So what happens when a change fails?
Is there chaos or is a contingency plan executed?
High-availability organizations are always evolving their contingency plans when failure occurs, or the likely prospect of failure appears. Rather than put their entire focus into one way of implementing a change and never taking failure into account, these groups may develop one or two contingency approaches. But they always have an ultimate ”rollback” plan to return the system to the last known good state.
The need for security and the ability to maintain service levels in increasingly complex business and IT environments should be incentives for all organizations to put rollback plans in place.
Imagine that the most critical server in the company has a planned maintenance window on Sundays from 2 a.m. to 5 a.m. That time slot has been negotiated into service level agreements (SLAs), which are taken very seriously. During that maintenance window, the planned changes are going great.
Then suddenly at 3 a.m. the server stops working — with only two hours to spare. The engineers repeatedly try to get the change in place by making ad hoc modifications. By 5 a.m. they are still pushing to get the changes in, and all the while, the system remains down.
What is wrong with this scenario?
Items four and five are crucial. The engineers should have known how long to try implementing the change, and then when to stop, change gears and execute the rollback plan to bring the system back online within the scheduled amount of time.
To explain, a rollback plan is a recovery plan that aims at returning the system to its last known good state. It may be a tape restore or a reload of a configuration file. The rollback plan is the emergency escape plan to get the system back up before the prescribed amount of time elapses. The allowable time factor is a key point.
There are times where one change is all that will happen. There are other times were the team has to install multiple changes on one host or across many hosts. To get them done within a planned maintenance window requires planning.
To make things simple, if there is one host, one change and a three-hour window, then basic logic tells us that we have three hours to get the change done. If there were three changes, then each change would use up some portion of that three-hour window based on estimates. The change planning process should always include a documented rollback plan and estimate as to how long it would take.

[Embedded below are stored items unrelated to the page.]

CoCuSi4 (space group R-3m), Ag_Cu center, 1 in 4 by vdW-DF-C09 -> average DOS within approximately ±0.4 eV of the Fermi level 0.289 states/eV per atom
MoMn2Si (space group Fm-3m) by DFT (PBEsol) (remark: doubtful) -> average DOS within approximately ±0.4 eV of the Fermi level 0.500 states/eV per atom
In4CN3 (space group Pm-3m), As_C center, 1 in 4 by DFT (PBEsol) -> average DOS within approximately ±0.4 eV of the Fermi level 0.302 states/eV per atom
Fe2Co3Ni3 (space group P-4m2), Al_Co center (next to 4 Co, 4 Fe and 4 Ni), 16.7% Al by DFT (PBE) -> average DOS within approximately ±0.4 eV of the Fermi level 0.885 states/eV per atom, near-EF spin polarization -44.44 %, net spin magnetization integrated over the cell 21.14 μ_B, max. atomic spin moment ms 2.698 μ_B
Ti3IrSi4 (space group Pmc2_1), neutral V_Ti center (site 3 of 3), 32-atom cell by DFT (PBE) -> average DOS within approximately ±0.4 eV of the Fermi level 0.567 states/eV per atom
AuCuSn2 (space group P3m1) by AM05 (remark: doubtful) -> average DOS within approximately ±0.4 eV of the Fermi level 0.323 states/eV per atom
VNiSi (space group F-43m) by DFT (PBEsol) (remark: doubtful) -> average DOS within approximately ±0.4 eV of the Fermi level 0.998 states/eV per atom, near-EF spin polarization 63.92 %
Si3C (space group P-4m2), Sb_Si center (next to 4 Si), 16.7% Sb by DFT (PBE) -> average DOS within approximately ±0.4 eV of the Fermi level 0.236 states/eV per atom
Ge2SiC (space group Cm), neutral V_Ge center (next to 4 Ge), 32-atom cell by optB88-vdW -> average DOS within approximately ±0.4 eV of the Fermi level 0.089 states/eV per atom
Cs4Ba5Na3 (space group Amm2) by MS2 -> average DOS within approximately ±0.4 eV of the Fermi level 1.271 states/eV per atom
Cu2TlTe2 (space group I4/mmm) by DFT (LDA) -> average DOS within approximately ±0.4 eV of the Fermi level 0.370 states/eV per atom
NbWS2Se2 (space group P3m1), N_S center (next to 3 Nb), 1 in 8 by GFN1-xTB (tight binding) -> average DOS within approximately ±0.4 eV of the Fermi level 0.446 states/eV per atom
NiAs-type aluminum arsenide(11-20), 9.4 Å film by DFT (PBEsol) -> average DOS within approximately ±0.4 eV of the Fermi level 0.252 states/eV per atom
Fe6GaBi (space group P-6m2), Cu_Fe center (site 1 of 2), 1 in 18 by DFT (PBE) -> average DOS within approximately ±0.4 eV of the Fermi level 0.784 states/eV per atom, near-EF spin polarization -19.95 %, net spin magnetization integrated over the cell 37.71 μ_B, max. atomic spin moment ms 2.228 μ_B
Sn2Si3CGe4 (space group Imm2) by DFT (r2SCAN) -> average DOS within approximately ±0.4 eV of the Fermi level 0.102 states/eV per atom
Hf2Au (space group I4/mmm) by RPBE -> average DOS within approximately ±0.4 eV of the Fermi level 0.498 states/eV per atom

However long that rollback plan would take to execute is a key milestone scheduled back from the end of the permissible time. If the change is allotted one hour and the rollback plan would take 15 minutes, then between 40 and 45 minutes into the change, the engineers must actively decide whether to push ahead and finish, or to execute the rollback plan and restore the system to the last known good state.
If things are going well, then finish implementing the change. If things are going badly, then the team must roll back what has been done so far.
To decide to stop and actually admit the process has failed takes a lot of discipline.
In the previous example, notice the allotment of up to five minutes to decide. The decision control point must take place with enough time to assess the situation and make a decision. Sometimes it even takes a dispassionate third party to make the decision because the engineers, or ”change builders” are so into the details of the implementation that they fail to recognize that a decision is needed.
To be optimally effective, there are some issues to bear in mind.
First, the engineers must be able to count on the current state matching the official last known good state that is manually or automatically detailed/documented;
If change management, configuration management and release management disciplines are not in place, then precious time can be lost when a rollback plan fails because the production build didn’t match the documented last known good build.
Not only is testing rendered less meaningful since the test system doesn’t mirror production, but it also is far harder to restore a system for which there is not current accurate configuration data. In these cases, when failure happens during change implementation, work shifts from the vital task of recovery to forensics. You’ll need to ask, ”Why is this configuration value 1,000 instead of 1,500? Who changed it and why?”
System changes can and do fail. As systems become increasingly complex, the probability of subtle differences in production causing a planned change to fail during implementation will climb as well.
Groups worried about meeting service level agreements and stakeholder expectations must recognize this correlation and require rollback plans as part of the change management planning process. Without the ability to recognize failure and quickly recover, the probability of unplanned work and downtime increases… and nobody wants that.